Last weekend I asked myself: “How fast is zeitgeist, and can we make zeitgeist even faster?” It turned out to be a too general question, zeitgeist has various places where performance matters, so I decided to take a first look at some very basic FindEvents queries.
To get a first impression of how fast some commonly used queries are I wrote a small benchmarking tool which on the one hand gets me some timings and also is able to produce some nice plots.
The first plot I started with gave me a first overview, the speed of these queries varies from a few milliseconds to over half a second. But as you can see, the slower queries all have a red border around their bar, this means that we are not using our SQL indices for such queries. So my first step of this optimization story was to change the queries in a way that they are using the index they should.
And voila, since yesterday these queries are multiple times faster, as you can see in this plot. The yellow series show the same data as the first plot, and the additional series in cyan shows how fast the same queries are after this first step of optimization – pretty impressive.

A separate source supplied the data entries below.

Crystal; Functional; n-type Schottky barrier [eV]
NiAl(110) on top of LaInO3(010); ML-r²SCAN+rVV10 with HSE06 band edges; 1.55
Pt(111) on top of BaO-terminated BaZrO3(001); ML-r²SCAN+rVV10 with HSE06 band edges; 2.58
CuZn(110) on LiNbO3(11−20) (lithium niobate structure); ML-r²SCAN+rVV10 with HSE06 band edges; 0.75
Pt(111) on C(111) (diamond structure); ML-r²SCAN+rVV10 with HSE06 band edges; 3.94
Cu(111) on Sr-ended SrHfO3(101) (orthorhombic perovskite structure); ML-r²SCAN+rVV10 with HSE06 band edges; 2.64
Ru(0001) on top of SrO-terminated SrTiO3(001); ML-r²SCAN+rVV10 with HSE06 band edges; 1.31
Bi(0001) on BaWO4(001) (scheelite structure); ML-r²SCAN+rVV10 with HSE06 band edges; 2.36
Au(001) on YVO4(100) (zircon structure); ML-r²SCAN+rVV10 with HSE06 band edges; 0.66
Co(0001) on top of baddeleyite-structured HfO2(−111); ML-r²SCAN+rVV10 with HSE06 band edges; 2.09
TiAl(101) on LaPO4(001) (monazite structure); ML-r²SCAN+rVV10 with HSE06 band edges; 2.49
Fe(110) on SrSnO3(001) (orthorhombic perovskite structure); ML-r²SCAN+rVV10 with HSE06 band edges; -0.03
Ga(010) on top of MgTiO3(0001); ML-r²SCAN+rVV10 with HSE06 band edges; 2.19
W(110) on Ta3N5(011) (pseudobrookite structure); ML-r²SCAN+rVV10 with HSE06 band edges; 0.26
Pb(001) on top of CaF2(110); ML-r²SCAN+rVV10 with HSE06 band edges; 4.46
Sb(0001) on top of MgTiO3(0001); ML-r²SCAN+rVV10 with HSE06 band edges; 2.99
Sb(0001) on top of Hf-terminated SrHfO3(101); ML-r²SCAN+rVV10 with HSE06 band edges; 3.44
Pb(001) on top of rutile-structured TiO2(101); ML-r²SCAN+rVV10 with HSE06 band edges; 0.40
Cu(001) on top of ScPO4(100); ML-r²SCAN+rVV10 with HSE06 band edges; 1.96
Na(110) on top of NaTaO3(001); ML-r²SCAN+rVV10 with HSE06 band edges; -0.21
Cd(0001) on LaScO3(100) (orthorhombic perovskite structure); ML-r²SCAN+rVV10 with HSE06 band edges; 2.28
Re(0001) on top of LiYF4(101); ML-r²SCAN+rVV10 with HSE06 band edges; 4.19
CuPd(110) on top of MgO(001); ML-r²SCAN+rVV10 with HSE06 band edges; 3.85
Au(111) on top of Ca-terminated CaZrO3(010); ML-r²SCAN+rVV10 with HSE06 band edges; 3.02
Ca(001) on top of Bi2O3(010); ML-r²SCAN+rVV10 with HSE06 band edges; 0.74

But we can do even better! Until now I exclusively looked at the class of queries where the timerange argument is “TimeRange.always()”, which is already optimized. So my next question was: “What happens if we do not query over the whole period of time, but only a random interval?”. To understand the next plot you have to know that all events in my sample activity log (which contains 50000 events) have a timestamp greater than 0 and lower than 50000, so ‘TimeRange.always()’ and the intervall ‘(1, 60000)’ will return the same result. The plot is a bit harder to read: always a yellow and a cyan bar describe the same kind of query, using the same codebase. The only difference is that the yellow bars are using a concrete time-interval were the cyan ones are using the already optimized ‘TimeRange.always()’ statement – and remember, both types will return the same results. And as you can see, ‘TimeRange.always()’ is up to three times faster! But I already have a fix, take a look at this one, the yellow and purple bars are the same as in the last plot, and the cyan series shows the upcoming optimization which will hopefully land in zeitgeist soonish. querying on random time intervals will roughly be at the same speed than on the complete time-period.